I managed to slow myself down quite a bit, inspecting an interesting rock cliff and then climbing up to the top to catch a nice view until I was driven back into the lake by the black flies. I finally made it to a campsite on Ham Lake, and spent the rest of the evening setting up camp. It wouldn’t take me that long to set up camp normally, but usually I don’t spend an hour locked in a mortal struggle with the tent I had found in the dark, eerily abandoned corner of Outfitting. There was a reason that this tent had been exiled: it was awful. It weighed about 127 pounds, had numerous design flaws, and smelled like it had been sitting in its corner for roughly 12 years. I fought to set it up for awhile, then gave up and just tied one part of the roof to a tree. Having finished my “fortress” against the terrors of being alone out in the dark, I went to eat my spaghetti, and discovered that I had no silverware. This wasn’t a problem, as there was a flat bit of bark nearby. I drank the soupy sauce and then ate the congealed powder at the bottom of the pot with the bark. Like all wilderness meals, it was more than gourmet. I watched the sunset and a few beavers swimming around, and then went to bed, ready to sleep late in the morning.

After thrashing about in the cold tent all night, I woke up at 5 AM to thunderous bird song. I read Sigurd Olson’s beautiful prose for an hour, had more spaghetti for breakfast, and then hit the road. Mr. Olson describes my paddle across Ham better than I could:

“Should you be lucky enough to be moving across a calm surface with mirrored clouds, you may have the sensation of suspension between heaven and earth, of paddling not on the water but through the skies themselves.”

With this beginning, I started off on the laziest day of paddling that I’ve ever experienced.
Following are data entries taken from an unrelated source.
Relaxed structures from a DFT study of Ti at the coincidence interface of Ir(111) with β-Si3N4(0001)

They can include metastable forms and reference structures, such as a clean host or a free molecule. Learned potentials proposed many of the starting structures, and made any amorphous part.

A periodic cell (Ir124N96Si72Ti), relaxed in r2SCAN with the first 67 atoms held:
293
Lattice="13.5935 0 0 -6.7967 11.7723 0 -0.6622 -0.2067 22.9038" pbc="T T T"
Ir -0.175 1.789 1.442
Ir 5.171 1.795 1.435
Ir 10.735 1.868 1.389
Ir 0.954 4.197 1.37
Ir -2.969 6.338 1.383
Ir -3.002 11.196 1.44
Ir -0.253 11.193 1.434
Ir 9.219 4.051 1.47
Ir 7.773 6.46 1.53
Ir -0.32 6.565 1.455
Ir 2.485 6.605 1.521
Ir 5.256 11.116 1.526
Ir -1.621 4.132 1.635
Ir 3.691 4.161 1.587
Ir 6.486 4.155 1.584
Ir -4.312 8.729 1.578
Ir 1.13 8.877 1.57
Ir 3.842 8.855 1.643
Ir -5.702 11.151 1.582
Ir 2.544 11.29 1.57
Ir 2.469 1.737 1.694
Ir 7.839 1.787 1.68
Ir 5.148 6.513 1.658
Ir 6.515 8.815 1.656
Ir -1.596 8.893 1.679
Si 2.797 -0.15 20.997
N 4.523 0.003 20.964
N 11.264 1.145 21
N 2.027 1.412 20.97
N 6.979 1.462 20.963
Si 5.244 1.575 20.997
N 0.154 5.288 21.009
N 8.917 5.367 21.014
N -2.249 8.92 20.965
N 1.953 9.21 21.017
N 6.962 9.413 21.047
Si -1.275 10.36 20.984
Si -1.239 2.528 21.108
Si 9.57 3.732 21.108
N 4.636 4.958 21.062
Si -1.589 5.54 21.111
Si 5.614 6.447 21.135
Si 2.742 7.613 21.112
Si 5.185 9.518 21.121
N -2.284 3.933 21.216
N 4.514 7.858 21.194
N 8.872 -0.081 22.366
Si 10.645 0.282 22.378
Si 7.887 1.444 22.43
Si 1.595 2.211 22.436
N 4.719 2.359 22.413
N 2.426 3.825 22.381
Si 4.23 4.003 22.446
Si 1.222 5.179 22.379
Si 8.481 6.345 22.387
N 6.786 6.453 22.375
N 2.162 6.594 22.355
N -4.546 8.063 22.375
Si -2.733 8.147 22.429
Si -5.604 9.538 22.435
Si 1.342 10.043 22.408
N -0.333 10.408 22.403
N 4.593 10.528 22.363
N -4.419 10.777 22.409
N -0.151 2.511 22.5
N 9.013 2.805 22.5
N -2.12 6.487 22.5
Ir 11.982 1.029 3.637
Ir 1.072 5.691 3.635
Ir 9.276 5.684 3.644
Ir 3.865 0.972 3.738
Ir 6.496 0.97 3.742
Ir 5.146 3.345 3.748
Ir -4.337 10.392 3.743
Ir 1.108 10.448 3.734
Ir -1.627 10.464 3.743
Ir 1.071 0.99 3.799
Ir 9.278 1.038 3.806
Ir -0.26 3.345 3.791
Ir 2.428 3.342 3.832
Ir 7.905 3.373 3.794
Ir 10.624 3.366 3.812
Ir -1.614 5.697 3.787
Ir 3.775 5.711 3.784
Ir 6.525 5.685 3.784
Ir -2.972 8.027 3.805
Ir -0.25 8.045 3.772
Ir 7.906 8.03 3.777
Ir 2.436 8.076 3.769
Ir 5.172 8.061 3.825
Ir 6.555 10.42 3.804
Ir 3.841 10.454 3.769
Ir 7.905 0.226 5.939
Ir -2.977 9.631 5.934
Ir -0.26 9.634 5.948
Ir -0.279 0.203 6.013
Ir 2.438 0.209 5.975
Ir 5.171 0.224 5.986
Ir 10.631 0.206 5.985
Ir -1.625 2.544 5.978
Ir 1.081 2.555 6.01
Ir 3.812 2.557 5.981
Ir 6.545 2.563 5.966
Ir 9.263 2.588 6.005
Ir -2.992 4.939 5.988
Ir -0.245 4.917 5.974
Ir 2.452 4.932 5.972
Ir 5.154 4.905 5.975
Ir 7.885 4.934 5.98
Ir -4.362 7.272 5.962
Ir -1.612 7.261 5.96
Ir 1.125 7.278 5.977
Ir 3.803 7.283 6.014
Ir 6.527 7.269 6.02
Ir -5.698 9.622 5.998
Ir 2.454 9.638 5.967
Ir 5.17 9.641 6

A pair of loons accompanied me across Cross Bay Lake, and I saw a muskrat and a fox. The portage to Snipe Lake was prefaced by an hour-long break. I had intended to ponder life in general, and though my head was fairly vacuous at first, I gradually became immersed in the sky, the woods, and the water. The life that I had wanted to ponder seemed far less confusing and more complete when it was fused to the wilderness. I gradually came out of my reverie, and portaged to Snipe Lake. After an exhilarating paddle against the growing wind on Snipe, I portaged through to Missing Link Lake. I had switched from single portaging to doubling up, since there was no need to rush through. On Missing Link I paddled all the way to the portage and was about to start the path back to Round Lake and Tuscarora, but then I stopped.

I didn’t need to rush out of the woods. My immersion in nature shouldn’t be cut off by my need to be back home. I leaned back over the stern gunwale and watched the clouds drifting across the sky.
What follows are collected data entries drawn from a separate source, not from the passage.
Cl 6.783 1.739 21.829
Cl -1.6 11.328 22.16
Mo 4.485 1.794 22.302
O 4.354 2.128 23.909

A slab (C32H80Mo88O24P8), relaxed in r2SCAN+rVV10 with the first 44 atoms held:
232
Lattice="12.9631 0 0 -6.1003 11.8623 0 0 0 30" pbc="T T F"
Mo 6.482 0 6
Mo 9.15 0.539 6
Mo 11.819 1.078 6
Mo 1.525 1.618 6
Mo 4.194 2.157 6
Mo 6.863 2.696 6
Mo 9.532 3.235 6
Mo -0.762 3.774 6
Mo 1.906 4.314 6
Mo 4.575 4.853 6
Mo 7.244 5.392 6
Mo -3.05 5.931 6
Mo -0.381 6.47 6
Mo 2.288 7.01 6
Mo 4.957 7.549 6
Mo 7.625 8.088 6
Mo -2.669 8.627 6
Mo 0 9.166 6
Mo 2.669 9.706 6
Mo 5.338 10.245 6
Mo -4.957 10.784 6
Mo -2.288 11.323 6
Mo 0 0 8.223
Mo 2.669 0.539 8.223
Mo 5.338 1.078 8.223
Mo 8.007 1.618 8.223
Mo 10.676 2.157 8.223
Mo 0.381 2.696 8.223
Mo 3.05 3.235 8.223
Mo 5.719 3.774 8.223
Mo 8.388 4.314 8.223
Mo -1.906 4.853 8.223
Mo 0.763 5.392 8.223
Mo 3.431 5.931 8.223
Mo 6.1 6.47 8.223
Mo 8.769 7.01 8.223
Mo -1.525 7.549 8.223
Mo 1.144 8.088 8.223
Mo 3.813 8.627 8.223
Mo 6.482 9.166 8.223
Mo -3.813 9.706 8.223
Mo -1.144 10.245 8.223
Mo 1.525 10.784 8.223
Mo 4.194 11.323 8.223
Mo 4.194 2.157 10.446
Mo 4.578 4.859 10.423
Mo 7.248 5.368 10.443
Mo 2.287 7.003 10.437
Mo 7.629 8.096 10.425
Mo -2.665 8.621 10.434
Mo 5.346 10.253 10.45
Mo -2.282 11.331 10.442
Mo 6.491 0.002 10.485
Mo 9.157 0.529 10.493
Mo 11.815 1.085 10.468
Mo 1.52 1.613 10.453
Mo 6.877 2.682 10.488
Mo 9.525 3.222 10.486
Mo -0.762 3.768 10.457
Mo 1.894 4.318 10.457
Mo 9.918 5.916 10.467
Mo -0.389 6.472 10.46
Mo 4.95 7.549 10.452
Mo -0.001 9.159 10.475
Mo 2.666 9.72 10.469
Mo -4.954 10.796 10.451
Mo 3.025 3.285 12.548
Mo 5.691 3.836 12.514
Mo 8.786 6.994 12.481
Mo -1.149 10.255 12.533
Mo 2.73 0.589 12.58
Mo 8.027 1.606 12.649
Mo 0.423 2.664 12.63
Mo -1.906 4.879 12.584
Mo 0.746 5.428 12.626
Mo 3.461 5.91 12.59
Mo 6.035 6.494 12.553
Mo 1.14 8.096 12.572
Mo 3.8 8.608 12.592
Mo 6.555 9.125 12.555
Mo -3.867 9.706 12.607
Mo 4.263 11.297 12.636
Mo 5.275 1.077 12.693
Mo 10.719 2.186 12.68
Mo 8.36 4.317 12.729
Mo 6.869 11.804 12.653
Mo -1.584 7.554 12.757
Mo 1.482 10.778 12.755
O 8.468 5.829 14.41
O 6.417 7.819 14.38
O -1.393 9.039 14.42
O 7.798 2.831 14.568
O -2 6.136 14.599
O 1.111 9.169 14.581
O 3.334 4.953 14.697
O 1.846 11.823 14.662
O 0.576 2.483 14.831
O 3.982 8.369 14.836
O -3.925 9.932 14.788
O 4.296 11.3 14.821
O 2.54 0.599 14.9
H 1.95 1.405 14.928
O 5.598 1.44 14.855
O 10.982 2.392 14.888
O 5.692 3.994 14.922
O 0.858 5.46 14.857
O -5.891 11.609 14.87
H 4.711 4.172 15.032
P 6.452 2.625 15.271
P 9.622 6.222 15.346
P -0.206 9.322 15.349
P -4.513 11.216 15.343
P 5.389 8.255 15.43
H -3.673 8.443 15.409
H -0.314 11.529 15.418
H 3.001 7.537 15.51
H 5.388 10.393 15.532
H -0.219 4.753 15.633
P 2.192 5.473 15.59
P 3.037 11.678 15.602
P -0.691 2.658 15.665
H 9.888 1.788 15.769
O -3.598 7.629 15.985
O -0.394 10.741 16.007
O 2.495 6.897 16.136
O 5.793 9.625 16.051
O -0.708 4.109 16.248
O 9.353 1.168 16.366
H -0.506 7.248 16.363
H 9.498 4.152 16.45
H 5.111 6.164 16.49
H 2.459 9.589 16.556
C 9.638 5.179 16.807
C 5.5 7.133 16.818
C -0.244 8.233 16.769
H 12.032 0.64 16.864
H 1.822 3.498 16.86
C 6.723 2.578 17.045
H 6.575 7.003 16.975
C 2.847 10.523 16.966
H 4.006 1.82 17.052
C 2.187 4.5 17.098
H 0.785 8.144 17.125
C -4.208 11.197 17.119
C -0.651 1.654 17.156
H 7.61 3.189 17.219
H -2.302 5.217 17.18
H -3.155 10.893 17.171
H 7.016 1.553 17.284
H 3.247 4.397 17.35
H 3.878 10.317 17.272
H 1.874 0.374 17.461
H 0.397 1.62 17.467
H 5.213 4.017 17.544
H -2.203 8.707 17.561
H 7.641 5.318 17.659
H 7.953 9.281 17.7
C 5.562 3.05 17.919
C 8.678 5.523 17.946
H 3.777 7.871 17.895
C -1.173 8.626 17.919
H 6.852 10.615 17.949
H 1.001 11.111 17.903
C 4.398 2.068 18.045
H 10.449 2.374 17.983
H 0.387 5.238 18.021
C -5.062 10.326 18.03
C 4.821 7.624 18.097
H 5.384 0.137 18.163
H 8.734 6.595 18.165
C 2.049 10.991 18.178
C 11.461 2.152 18.322
C 1.439 5.11 18.281
H -0.888 9.61 18.306
H 5.309 8.548 18.426
H 8.513 0.109 18.506
H 1.84 6.109 18.485
H 3.59 2.565 18.587
H -1.341 6.608 18.626
H -1.088 3.089 18.71
C 4.78 0.793 18.786
H 5.955 3.249 18.923
H 4.399 5.669 18.879
H 11.008 0.173 19.012
H 8.965 3.658 18.982
C -1.1 7.594 19.039
H 1.842 9.01 18.991
H 3.895 0.229 19.083
C 9.038 4.729 19.2
C 4.885 6.592 19.214
H 1.228 3.231 19.312
C 2.159 10.003 19.335
C 11.387 1.112 19.434
H 10.095 4.909 19.432
H 5.931 6.335 19.402
H -0.064 7.524 19.392
C 1.541 4.258 19.542
C -4.618 10.43 19.483
H 3.212 9.898 19.62
H -3.572 10.118 19.568
H 5.347 1.022 19.693
H 12.4 0.895 19.797
H -4.647 11.481 19.796
H 2.59 4.194 19.857
H -3.066 7.903 19.895
H 7.458 8.547 20.088
C -2.021 7.887 20.212
H 9.47 1.691 20.264
H 7.144 4.781 20.264
H 3.173 7.299 20.341
H 0.271 10.481 20.287
H -0.358 4.856 20.399
C 8.19 5.055 20.42
C 7.472 9.594 20.407
H 6.439 9.952 20.39
C 4.229 7.069 20.502
C 1.331 10.414 20.544
C 10.502 1.545 20.594
C 0.697 4.808 20.684
H 8.223 6.122 20.653
H -1.795 8.858 20.662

I woke up on the other side of the bay. I could have drifted the entire perimeter of Missing Link during my two-hour nap, while I was absorbed into my canoe, the lake, the forest, and the movement of the winds. Before the last portage of the trip, I had finally been able to slow down to the pace of the Boundary Waters, the pace of life as it should be. **

** Sue would just like to add that Andrew must have been called away, or surely he would have added “on a day off” to this sentence.